Task: Using the text about Emilie Watts McVea below, explain in one to three sentences why she grew up in an academic world.

Selected excerpt:

--------------------------------------------------

Emilie Watts McVea was a highly respected educator and women’s rights advocate. She was a professor at universities and later president at Sweet Briar College from 1916 to 1925. She strongly believed in teaching and mentoring women and that there would be a time that demanded rigorous training of women. McVae also believed women should be able to attack the root causes of the social and economic problems of the world, and supported many important movements like the expansion of literacy and secondary education, and the regulation of child labor.

Emilie Watts McVea was one of four daughters born to Charles and Emilie Rose Watts McVea in 1867 in Clinton, Louisiana. Her father, Charles, was a judge and her mother took care of the family. When her father died when she was young, her mother moved her and her siblings to Raleigh, N.C. There, she lived with her aunt and her uncle. Her uncle was the president of St. Augustine’s College, so she grew up in an academic world. She graduated from St. Mary’s School, in 1884. She then attended George Washington University, where she earned her bachelor’s degree in 1902 and master’s degree in 1903. After graduating, she began her long career as an educator.

--------------------------------------------------

The data:
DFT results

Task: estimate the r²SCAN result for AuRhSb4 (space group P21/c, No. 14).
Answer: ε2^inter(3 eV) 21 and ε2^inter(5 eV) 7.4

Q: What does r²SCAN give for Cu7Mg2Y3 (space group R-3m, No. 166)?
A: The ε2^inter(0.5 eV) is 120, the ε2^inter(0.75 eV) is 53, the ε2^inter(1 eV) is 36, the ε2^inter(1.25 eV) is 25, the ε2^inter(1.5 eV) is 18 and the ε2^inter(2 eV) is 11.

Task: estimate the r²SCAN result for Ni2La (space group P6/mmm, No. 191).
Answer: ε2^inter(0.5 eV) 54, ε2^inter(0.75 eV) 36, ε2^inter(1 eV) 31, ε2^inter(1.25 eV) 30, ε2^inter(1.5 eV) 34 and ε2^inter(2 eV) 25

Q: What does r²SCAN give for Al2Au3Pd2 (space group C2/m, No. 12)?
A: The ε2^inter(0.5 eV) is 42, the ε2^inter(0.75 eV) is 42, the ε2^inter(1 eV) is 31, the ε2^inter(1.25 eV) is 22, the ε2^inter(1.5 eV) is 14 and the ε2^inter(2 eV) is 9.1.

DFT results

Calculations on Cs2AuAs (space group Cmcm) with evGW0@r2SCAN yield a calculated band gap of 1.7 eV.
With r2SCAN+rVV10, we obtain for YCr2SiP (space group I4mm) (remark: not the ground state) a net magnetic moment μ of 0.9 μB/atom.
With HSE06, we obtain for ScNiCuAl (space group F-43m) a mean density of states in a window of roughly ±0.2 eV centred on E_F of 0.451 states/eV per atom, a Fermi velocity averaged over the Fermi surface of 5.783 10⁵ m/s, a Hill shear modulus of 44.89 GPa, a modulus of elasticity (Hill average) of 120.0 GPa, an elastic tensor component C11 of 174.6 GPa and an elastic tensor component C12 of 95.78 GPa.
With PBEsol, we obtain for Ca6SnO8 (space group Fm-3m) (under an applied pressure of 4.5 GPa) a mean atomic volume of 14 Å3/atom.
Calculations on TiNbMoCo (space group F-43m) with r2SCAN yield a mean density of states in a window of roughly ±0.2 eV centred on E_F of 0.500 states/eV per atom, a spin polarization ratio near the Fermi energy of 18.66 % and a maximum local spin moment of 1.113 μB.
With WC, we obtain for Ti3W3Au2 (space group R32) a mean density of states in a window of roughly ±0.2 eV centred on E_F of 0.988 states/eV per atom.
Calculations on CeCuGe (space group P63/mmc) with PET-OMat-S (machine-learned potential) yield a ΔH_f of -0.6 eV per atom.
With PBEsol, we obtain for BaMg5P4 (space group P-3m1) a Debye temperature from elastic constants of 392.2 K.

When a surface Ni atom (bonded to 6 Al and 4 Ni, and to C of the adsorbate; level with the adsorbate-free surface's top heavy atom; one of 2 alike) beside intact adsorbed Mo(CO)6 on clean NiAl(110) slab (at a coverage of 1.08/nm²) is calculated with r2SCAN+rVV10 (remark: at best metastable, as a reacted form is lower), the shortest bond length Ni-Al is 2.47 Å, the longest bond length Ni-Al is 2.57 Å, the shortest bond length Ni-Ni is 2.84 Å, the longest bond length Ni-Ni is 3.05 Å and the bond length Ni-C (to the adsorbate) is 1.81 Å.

--------------------------------------------------

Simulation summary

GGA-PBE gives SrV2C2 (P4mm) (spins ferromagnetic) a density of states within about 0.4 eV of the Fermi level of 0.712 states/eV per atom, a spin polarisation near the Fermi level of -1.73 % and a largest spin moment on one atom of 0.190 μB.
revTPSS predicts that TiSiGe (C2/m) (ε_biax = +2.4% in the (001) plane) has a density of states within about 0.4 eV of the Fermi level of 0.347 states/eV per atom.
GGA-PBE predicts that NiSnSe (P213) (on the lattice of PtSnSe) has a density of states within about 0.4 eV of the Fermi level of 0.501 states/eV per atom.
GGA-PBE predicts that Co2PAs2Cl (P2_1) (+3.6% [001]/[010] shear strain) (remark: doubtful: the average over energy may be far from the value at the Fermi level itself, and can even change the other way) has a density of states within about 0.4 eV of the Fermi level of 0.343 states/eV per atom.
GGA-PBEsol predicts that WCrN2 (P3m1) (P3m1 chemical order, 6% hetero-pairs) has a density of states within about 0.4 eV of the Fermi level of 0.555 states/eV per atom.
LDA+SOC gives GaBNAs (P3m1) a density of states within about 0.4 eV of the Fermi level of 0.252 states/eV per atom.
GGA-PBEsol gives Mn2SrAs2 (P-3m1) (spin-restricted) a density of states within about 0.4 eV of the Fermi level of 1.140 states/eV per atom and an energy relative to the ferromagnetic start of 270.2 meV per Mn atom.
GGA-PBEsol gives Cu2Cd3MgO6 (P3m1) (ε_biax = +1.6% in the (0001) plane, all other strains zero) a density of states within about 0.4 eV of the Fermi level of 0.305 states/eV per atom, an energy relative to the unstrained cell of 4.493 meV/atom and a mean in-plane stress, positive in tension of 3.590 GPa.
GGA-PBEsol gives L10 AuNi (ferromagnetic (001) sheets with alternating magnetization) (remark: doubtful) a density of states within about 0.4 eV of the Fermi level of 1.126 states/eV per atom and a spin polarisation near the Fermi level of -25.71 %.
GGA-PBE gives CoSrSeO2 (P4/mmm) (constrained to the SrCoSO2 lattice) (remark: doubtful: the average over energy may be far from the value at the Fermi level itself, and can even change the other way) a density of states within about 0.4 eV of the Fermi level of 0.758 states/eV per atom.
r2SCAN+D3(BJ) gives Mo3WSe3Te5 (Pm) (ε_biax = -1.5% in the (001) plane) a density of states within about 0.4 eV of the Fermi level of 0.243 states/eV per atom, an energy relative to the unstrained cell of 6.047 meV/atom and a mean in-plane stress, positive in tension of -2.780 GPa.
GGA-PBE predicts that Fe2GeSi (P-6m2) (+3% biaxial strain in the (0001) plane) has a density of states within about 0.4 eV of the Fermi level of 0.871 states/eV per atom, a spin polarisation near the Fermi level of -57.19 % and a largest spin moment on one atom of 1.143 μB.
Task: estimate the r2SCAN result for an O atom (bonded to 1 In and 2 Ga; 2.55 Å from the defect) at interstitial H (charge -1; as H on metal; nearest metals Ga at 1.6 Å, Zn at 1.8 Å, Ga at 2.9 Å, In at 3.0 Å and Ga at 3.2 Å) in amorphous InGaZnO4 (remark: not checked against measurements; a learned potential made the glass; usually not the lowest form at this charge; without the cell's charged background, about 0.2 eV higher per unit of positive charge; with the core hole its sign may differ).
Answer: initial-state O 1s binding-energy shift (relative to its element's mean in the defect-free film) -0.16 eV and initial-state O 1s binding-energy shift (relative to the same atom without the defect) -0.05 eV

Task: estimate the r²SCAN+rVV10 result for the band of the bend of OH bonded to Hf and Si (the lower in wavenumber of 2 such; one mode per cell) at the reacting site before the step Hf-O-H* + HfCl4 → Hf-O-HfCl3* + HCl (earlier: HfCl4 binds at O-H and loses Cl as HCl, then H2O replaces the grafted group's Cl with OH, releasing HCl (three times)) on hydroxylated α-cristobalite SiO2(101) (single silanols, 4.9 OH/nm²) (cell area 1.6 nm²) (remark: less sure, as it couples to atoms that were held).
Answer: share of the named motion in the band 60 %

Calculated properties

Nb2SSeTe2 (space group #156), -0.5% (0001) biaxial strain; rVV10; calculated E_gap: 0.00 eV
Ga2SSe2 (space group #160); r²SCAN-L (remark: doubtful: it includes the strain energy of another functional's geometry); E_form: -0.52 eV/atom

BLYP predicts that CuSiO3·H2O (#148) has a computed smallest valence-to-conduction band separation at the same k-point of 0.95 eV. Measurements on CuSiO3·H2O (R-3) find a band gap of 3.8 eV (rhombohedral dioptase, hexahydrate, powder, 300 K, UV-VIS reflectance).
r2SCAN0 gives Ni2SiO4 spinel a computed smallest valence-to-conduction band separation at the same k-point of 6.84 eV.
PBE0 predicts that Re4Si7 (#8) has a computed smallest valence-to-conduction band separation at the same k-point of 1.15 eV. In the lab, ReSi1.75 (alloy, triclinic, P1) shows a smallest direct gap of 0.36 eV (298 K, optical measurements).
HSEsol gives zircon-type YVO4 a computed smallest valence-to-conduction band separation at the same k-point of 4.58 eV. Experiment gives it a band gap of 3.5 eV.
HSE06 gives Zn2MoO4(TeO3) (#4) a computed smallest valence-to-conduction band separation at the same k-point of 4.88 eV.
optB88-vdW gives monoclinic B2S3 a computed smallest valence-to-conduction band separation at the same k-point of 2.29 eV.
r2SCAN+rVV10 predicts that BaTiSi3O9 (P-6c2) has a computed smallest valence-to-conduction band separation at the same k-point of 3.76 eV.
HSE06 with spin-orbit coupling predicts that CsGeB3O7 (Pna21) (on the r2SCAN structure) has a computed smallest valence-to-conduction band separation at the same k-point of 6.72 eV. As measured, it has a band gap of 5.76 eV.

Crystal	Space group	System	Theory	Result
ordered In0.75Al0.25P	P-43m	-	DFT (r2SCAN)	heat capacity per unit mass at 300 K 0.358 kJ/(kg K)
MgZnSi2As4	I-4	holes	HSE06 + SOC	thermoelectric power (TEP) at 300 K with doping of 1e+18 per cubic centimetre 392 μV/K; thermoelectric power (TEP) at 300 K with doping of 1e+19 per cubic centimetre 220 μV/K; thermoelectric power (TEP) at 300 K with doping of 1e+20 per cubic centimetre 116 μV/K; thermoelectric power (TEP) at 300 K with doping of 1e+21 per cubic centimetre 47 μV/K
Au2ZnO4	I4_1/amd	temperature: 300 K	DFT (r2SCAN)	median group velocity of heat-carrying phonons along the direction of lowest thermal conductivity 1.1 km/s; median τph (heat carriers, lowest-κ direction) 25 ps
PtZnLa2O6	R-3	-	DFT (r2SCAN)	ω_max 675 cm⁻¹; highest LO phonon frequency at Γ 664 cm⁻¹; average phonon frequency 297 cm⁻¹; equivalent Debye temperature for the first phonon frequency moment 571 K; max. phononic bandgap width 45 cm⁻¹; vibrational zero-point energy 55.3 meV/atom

--------------------------------------------------

Answer for this exercise: Her uncle was the president of St. Augustine’s College, and she lived with him and her aunt in Raleigh, N.C., after her mother moved the family there.